Mahfoud is one of at least nine Moroccans — some activists, some unsuspecting teenagers — that over a span of five weeks at the end of 2019 were arrested and charged with crimes for social media posts. The crackdown sparked demonstrations in Morocco and drew global headlines — to little avail, it seems.
On February 5, Human Rights Watch released a detailed case list of those targeted, all of whom face prison time. These cases are illustrative of a larger pattern in Morocco, one that has gradually developed post-Arab spring: The regime’s tightening control of the digital sphere.
“An increasing number of Moroccans are taking to social media to express bold political opinions, including about the king, as is their right,” Ahmed Benchemsi, Middle East and North Africa communications director at Human Rights Watch said in the organization’s report.
“An increasing number of Moroccans are taking to social media to express bold political opinions, including about the king, as is their right.”
“As self-censorship erodes, the authorities have stepped in to frantically try to reinstate the red lines.”
Though the Moroccan regime likes to show off its window dressings of democracy — elections that do little to curb executive power, for example, or the country’s feeble press code — the kingdom has a long history of policing speech, both under the French protectorate and post-independence. Journalists are regularly targeted for any criticism of the monarchy or its rule over the disputed Western Sahara territory. Many major media outlets are state-owned; most private media practices self-censorship.

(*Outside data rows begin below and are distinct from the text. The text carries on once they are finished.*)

DFT results

Task: estimate the LDA result for cubic SrTiO₃ (remark: the highest polar mode's).
Answer: TO phonon wavenumber at the Brillouin zone centre 556 1/cm

Task: estimate the HSE06+D3 result for Rb₂ZrF₆ (space group P3̄m1) (remark: the highest polar mode's).
Answer: TO phonon wavenumber at the Brillouin zone centre 504 1/cm

Q: What does vdW-DF2 give for KF (space group Fm3̄m)?
A: The TO phonon wavenumber at the Brillouin zone centre is 194 1/cm.
When it is measured, the zone-centre TO phonon is 190 cm⁻¹ (cubic).

Task: estimate the LDA result for C (space group Fd3̄m).
Answer: TO phonon wavenumber at the Brillouin zone centre 1323 1/cm and LO(Γ) frequency 1323 1/cm
As measured, C (Fd-3m) has a zone-centre TO phonon of 1332 cm⁻¹ (diamond, 300 K, Raman) and a zone-centre LO phonon of 1332 cm⁻¹ (diamond).

Task: estimate the HSE06+D3 result for Ag₂WO₄ (space group Pnn2) (remark: the highest polar mode's).
Answer: TO phonon wavenumber at the Brillouin zone centre 929 1/cm

Task: estimate the AM05 result for AlN (space group F4̄3m).
Answer: TO phonon wavenumber at the Brillouin zone centre 650 1/cm
Experiment gives it a zone-centre TO phonon of 655 cm⁻¹ (zincblende).

Task: estimate the LDA result for rock-salt NbC (space group Fm-3m).
Answer: TO phonon wavenumber at the Brillouin zone centre 551 1/cm
As measured, it has a zone-centre TO phonon of 17 THz, or 567 cm⁻¹ (zone-centre optical mode, TO and LO not distinguished).

Q: What does RPBE give for cubic ZrO₂ (space group Fm3̄m)?
A: The TO phonon wavenumber at the Brillouin zone centre is 197 1/cm.
In experiments on it, the zone-centre TO phonon is 354 cm⁻¹ (fluorite).

Q: What does rev-vdW-DF2 give for rock-salt YbS?
A: The TO phonon wavenumber at the Brillouin zone centre is 230 1/cm.
In experiments on it, the zone-centre TO phonon is 199 cm⁻¹ (IR).

Task: estimate the vdW-DF3-opt2 result for ceria (CeO₂).
Answer: TO phonon wavenumber at the Brillouin zone centre 276 1/cm
Measurements on CeO2 (Fm-3m) find a zone-centre TO phonon of 275 cm⁻¹ (fluorite).

Task: estimate the SCAN result for CdO (space group Fm3̄m).
Answer: TO phonon wavenumber at the Brillouin zone centre 268 1/cm
Experiment gives it a zone-centre TO phonon of 270 cm⁻¹ (cubic).

Q: What does BEEF-vdW give for B1 RbBr?
A: The TO phonon wavenumber at the Brillouin zone centre is 78.6 1/cm.
In the lab, it shows a zone-centre TO phonon of 89 cm⁻¹ (NaCl structure, 300 K, inelastic neutron scattering).

Task: estimate the rVV10 result for zinc-blende MnS.
Answer: TO phonon wavenumber at the Brillouin zone centre 288 1/cm

Task: estimate the LDA result for nantokite (CuCl).
Answer: TO phonon wavenumber at the Brillouin zone centre 190 1/cm
In the lab, CuCl (F-43m) shows a zone-centre TO phonon of 20.2 meV (zincblende, 4 K).

Q: What does PET-OMat, harmonic, on a structure that the potential relaxed and DFT didn't give for rock-salt CrN (space group Fm-3m)?
A: The TO phonon wavenumber at the Brillouin zone centre is 190 1/cm.

Task: estimate the B3LYP result for zircon-type ScPO4 (space group I41/amd) (remark: the highest polar mode's).
Answer: TO phonon wavenumber at the Brillouin zone centre 1061 1/cm

Task: estimate the HSEsol result for KPb2Cl5 (space group P21/c) (remark: it relaxed far from the starting structure; the highest polar mode's).
Answer: TO phonon wavenumber at the Brillouin zone centre 218 1/cm

Q: What does optB86b-vdW give for rock-salt CaO (space group Fm3̄m)?
A: The TO phonon wavenumber at the Brillouin zone centre is 280 1/cm.
Experimentally, it has a zone-centre TO phonon of 295 cm⁻¹.

Q: What does HSE06+D3 give for 3R-LaCuO₂ (remark: the highest polar mode's)?
A: The TO phonon wavenumber at the Brillouin zone centre is 631 1/cm.

Task: estimate the PET-OMat, harmonic, on a structure that the potential relaxed and DFT didn't result for rock-salt SrO (space group Fm-3m).
Answer: TO phonon wavenumber at the Brillouin zone centre 197 1/cm
In experiments on it, the zone-centre TO phonon is 227 cm⁻¹.

Q: What does PBEsol give for chalcopyrite ZnGeP2 (space group I-42d) (remark: the highest polar mode's)?
A: The TO phonon wavenumber at the Brillouin zone centre is 386 1/cm.

Task: estimate the PBE0 result for orthorhombic PdSe2 (space group Pbca) (remark: the highest polar mode's).
Answer: TO phonon wavenumber at the Brillouin zone centre 267 1/cm

Task: estimate the PBE+D3 result for bismuthinite (Bi₂S₃) (space group Pnma) (remark: the highest polar mode's).
Answer: TO phonon wavenumber at the Brillouin zone centre 291 1/cm

Task: estimate the r2SCAN+U result for rock-salt CoO (space group Fm-3m) (remark: the mean of the levels into which its lower symmetry splits it).
Answer: TO phonon wavenumber at the Brillouin zone centre 350 1/cm
When it is measured, the zone-centre TO phonon is 347 cm⁻¹ (rock-salt, neutron scattering).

But for a time, the web provided some refuge for Moroccan activists and dissidents. During Morocco’s Arab spring — the February 20 movement — demonstrators organized digitally. In 2011, when Moroccans thronged the streets across the country demanding political reforms, citizen media was, from the outset, central to the demonstrations.
Take, for example, the media outlet “Mamfakinch” (its name deriving from a Moroccan expression that means “no concessions”). Mamfakinch was a digital collective of journalists and activists in Morocco that emerged just before the February 20 protests broke out across the country. Its website aggregated news and commentary on the protests and social issues in Morocco that other media would not publish; mere weeks after the website’s launch, it had racked up hundreds of thousands of page views.
At the time of the protests, Mamfakinch’s founders said, the platform was innovative. It promised a new, electronic home for resistance, a new sort of freedom of information. But the next year, Mamfakinch members were hit with a spyware attack — its origins almost certainly state-sponsored. Though public interest in the protests was already decreasing at the time, Mamfakinch co-founder Hisham Almiraat says the attacks, which allowed remote actors unfettered access to the bloggers’ computers, played a significant role in the website’s decline and ultimate closure in 2014.
“They poisoned this wonderful technology that allowed us to express ourselves anonymously and fearlessly.”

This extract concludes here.